VFX Oscar Bakeoff 2011: Staying Alive
Now that the VFX Oscar category has been expanded from three to five nominees, what's to become of the bakeoff? That was a hot topic of conversation last night during the reception at Kate's. Apparently one plan being considered for next year is to expand the bakeoff shortlist from 7 to 10 while trimming the 15-minute demo reels to 10.
"To me, the bakeoff is like an essential part of modern VFX culture," suggested Paul Franklin, the visual effects supervisor for Inception. "It's something that everyone aspires to: everyone wants to win an Oscar. But the actual bakeoff itself -- when I got to the bakeoff with Batman Begins as part of that team five years ago -- a huge part of it was that you were there, in front of your peers in the industry. Whereas if it's just some anonymous committee that decides on it, you've got no idea, they could've just spun the dice. But you feel if you got up there and gave a good account of yourself and you got people to see it and you can actually gauge people's reactions, it's a special night. And it would be a real shame if they did away with it."

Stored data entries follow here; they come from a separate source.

Ti -2.509 10.016 15.291
N 2.054 4.051 16.435
N -0.013 6.206 16.434
N 2.889 6.92 16.435
N -3.73 2.622 16.462
N -0.849 3.335 16.452
N 4.959 4.762 16.454
N -2.909 5.478 16.467
N -4.964 7.64 16.5
N -2.085 8.355 16.5
N 0.821 9.079 16.454
N -7.043 9.792 16.466
N -4.145 10.491 16.499
N -1.242 11.215 16.466

A slab (N52Rh96Ti40), relaxed in r2SCAN with the first 42 atoms held:
188
Lattice="10.7495 0 0 -5.3747 9.3093 0 0 0 32.72" pbc="T T F"
Ti 4.55 0.288 12.48
Ti 7.422 0.958 12.477
Ti -0.469 1.658 12.48
Ti 2.421 2.4 12.529
Ti 5.373 3.112 12.477
Ti 8.263 3.81 12.477
Ti 0.378 4.551 12.488
Ti 3.299 5.223 12.488
Ti 6.228 5.936 12.48
Ti -1.627 6.724 12.529
Ti 1.257 7.416 12.488
Ti 4.141 8.067 12.529
Ti -3.73 8.833 12.622
N 0.759 2.892 13.415
N 3.698 3.566 13.418
N -1.256 5.034 13.418
N 1.645 5.73 13.367
N 4.545 6.382 13.415
N -0.37 7.916 13.415
N 2.493 8.59 13.418
N 2.907 0.768 13.537
N 5.789 1.435 13.547
N 8.667 2.158 13.547
N 6.601 4.289 13.547
N -3.284 7.118 13.537
N 5.31 9.304 13.537
Rh 4.339 1.011 15.246
Rh 9.76 1.114 15.246
Rh 6.96 5.757 15.246
Rh 1.761 1.071 15.317
Rh 6.95 1.084 15.296
Rh 8.39 3.339 15.296
Rh 0.394 3.373 15.324
Rh 3.078 3.438 15.32
Rh 5.717 3.459 15.296
Rh -1.057 5.635 15.32
Rh 1.645 5.73 15.347
Rh 4.311 5.826 15.324
Rh -2.448 7.959 15.317
Rh 0.228 7.992 15.324
Rh 2.913 8.118 15.32
Rh 5.621 8.16 15.317
Ti 6.199 5.978 5.447
N 6.575 4.442 6.394
N 4.681 6.411 6.402
N -3.416 7.069 6.406
N 2.882 0.686 6.491
N 5.79 1.452 6.475
N 8.652 2.167 6.478
N 0.819 2.863 6.481
N 3.728 3.59 6.535
N -1.266 5.027 6.535
N 1.676 5.745 6.478
N -0.445 7.883 6.478
N 2.488 8.575 6.477
N 5.372 9.29 6.545
Ti 9.068 0.5 7.28
Ti 1.243 1.212 7.299
Ti 4.126 1.876 7.283
Ti 7.018 2.621 7.295
Ti -0.825 3.333 7.282
Ti 2.041 4.058 7.282
Ti 0.019 6.223 7.274
Ti 2.887 6.931 7.293
Ti -2.064 8.355 7.308
Ti 0.824 9.072 7.255
Ti 4.864 4.685 7.512
Ti -2.785 5.461 7.525
Ti 5.754 7.764 7.534
N 7.435 0.959 8.737
N 1.234 7.399 8.743
N 4.53 0.239 8.753
N -0.426 1.681 8.787
N 2.46 2.373 8.787
N 5.378 3.104 8.752
N 8.246 3.821 8.753
N 0.422 4.533 8.776
N 3.311 5.269 8.758
N -1.668 6.702 8.764
N 4.128 8.107 8.769
N -3.722 8.821 8.783
N 6.2 5.975 8.858
Ti 5.762 1.441 9.921
Ti 8.665 2.196 9.926
Ti 0.807 2.868 9.934
Ti 1.676 5.715 9.912
Ti -0.404 7.859 9.918
Ti 2.509 8.635 9.922
Ti 10.738 0.015 9.999
Ti 2.852 0.695 9.966
Ti 3.708 3.541 9.964
Ti 6.599 4.303 9.987
Ti -1.251 5.019 9.972
Ti 4.561 6.432 9.992
Ti -3.322 7.158 10.023
N 2.048 4.054 11.128
N 0.003 6.219 11.124
N 2.884 6.93 11.118
N 0.819 9.081 11.127
N 9.071 0.488 11.161
N 1.233 1.193 11.192
N 4.131 1.9 11.163
N 7.018 2.617 11.156
N -0.836 3.332 11.153
N 4.951 4.765 11.162
N -2.891 5.482 11.179
N 5.784 7.656 11.202
N -2.074 8.36 11.18
Rh 0.303 0.334 17.485
Rh 3.019 0.279 17.484
Rh 5.674 0.286 17.488
Rh 8.347 0.322 17.489
Rh -1.031 2.63 17.487
Rh 1.681 2.631 17.504
Rh 4.36 2.629 17.488
Rh 7.019 2.627 17.512
Rh -2.398 4.927 17.487
Rh 0.307 4.947 17.509
Rh 2.99 4.962 17.509
Rh 5.664 4.963 17.488
Rh -1.057 7.246 17.505
Rh -3.761 7.265 17.486
Rh 1.635 7.28 17.508
Rh 4.31 7.311 17.504
Rh 0.301 1.845 19.678
Rh 2.989 1.845 19.688
Rh 5.674 1.849 19.68
Rh 8.363 1.85 19.68
Rh -1.047 4.176 19.684
Rh 1.644 4.173 19.695
Rh 4.333 4.176 19.684
Rh 7.018 4.178 19.68
Rh -2.392 6.505 19.689
Rh 0.296 6.506 19.695
Rh 2.99 6.507 19.695
Rh 5.678 6.508 19.678
Rh -3.731 8.831 19.681
Rh -1.049 8.833 19.679
Rh 1.643 8.834 19.684
Rh 4.334 8.835 19.689
Rh 1.644 1.074 21.892
Rh 4.334 1.071 21.89
Rh 7.021 1.075 21.893
Rh 9.707 1.077 21.89
Rh 0.299 3.404 21.889
Rh 2.989 3.399 21.892
Rh 5.676 3.398 21.893
Rh 8.361 3.401 21.893
Rh -1.045 5.728 21.892
Rh 1.644 5.728 21.892
Rh 4.33 5.725 21.889
Rh 7.016 5.727 21.889
Rh -2.386 8.055 21.892
Rh 0.304 8.055 21.889
Rh 2.988 8.057 21.892
Rh 5.674 8.055 21.892
Rh 0.299 0.298 24.071
Rh 2.986 0.296 24.07
Rh 5.674 0.296 24.071
Rh 8.363 0.298 24.072
Rh -1.045 2.626 24.07
Rh 1.641 2.624 24.069
Rh 4.329 2.621 24.071
Rh 7.017 2.625 24.072
Rh 2.985 4.95 24.074
Rh -2.392 4.954 24.071
Rh 0.297 4.953 24.075
Rh 5.671 4.952 24.07
Rh -3.734 7.279 24.07
Rh -1.045 7.28 24.07
Rh 1.644 7.28 24.075
Rh 4.33 7.279 24.07
Rh 0.301 1.849 26.223
Rh 2.99 1.848 26.223
Rh 5.677 1.849 26.225
Rh 8.362 1.849 26.225
Rh -1.043 4.175 26.225
Rh 1.645 4.175 26.224
Rh 4.333 4.175 26.225
Rh 7.02 4.175 26.225
Rh -2.387 6.502 26.224
Rh 0.301 6.503 26.224
Rh 2.99 6.503 26.224
Rh 5.676 6.503 26.223
Rh -3.73 8.831 26.223
Rh -1.042 8.831 26.223
Rh 1.645 8.832 26.225
Rh 4.332 8.832 26.224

Eric Barba of Digital Domain starting things off by reminding his VFX colleagues that the groundbreaking Tron was not even allowed to compete for an Oscar because computers were considered an unfair advantage. He then admitted it was intimidating trying to live up to a legend with Tron: Legacy. But Digital Domain not only raised the stakes with a host of new vehicles and environments in raising the Tron bar, but also how important it was to shoot in 3-D for an immersive experience. However, the biggest challenge was improving its performance capture capability (Face Plant) for turning the 60-year-old Jeff Bridges into the 35-year-old Clu avatar. Everyone knows what Bridges looked like in Against All Odds, and that's what they were aiming for, using the actor to help drive the performance as his younger self. This involved a smaller footprint, writing better tracking data and improved data wrangling (with the help of EA in Vancouver), but also putting the volume process into the hands of the animators with a new interface for faster and quicker results.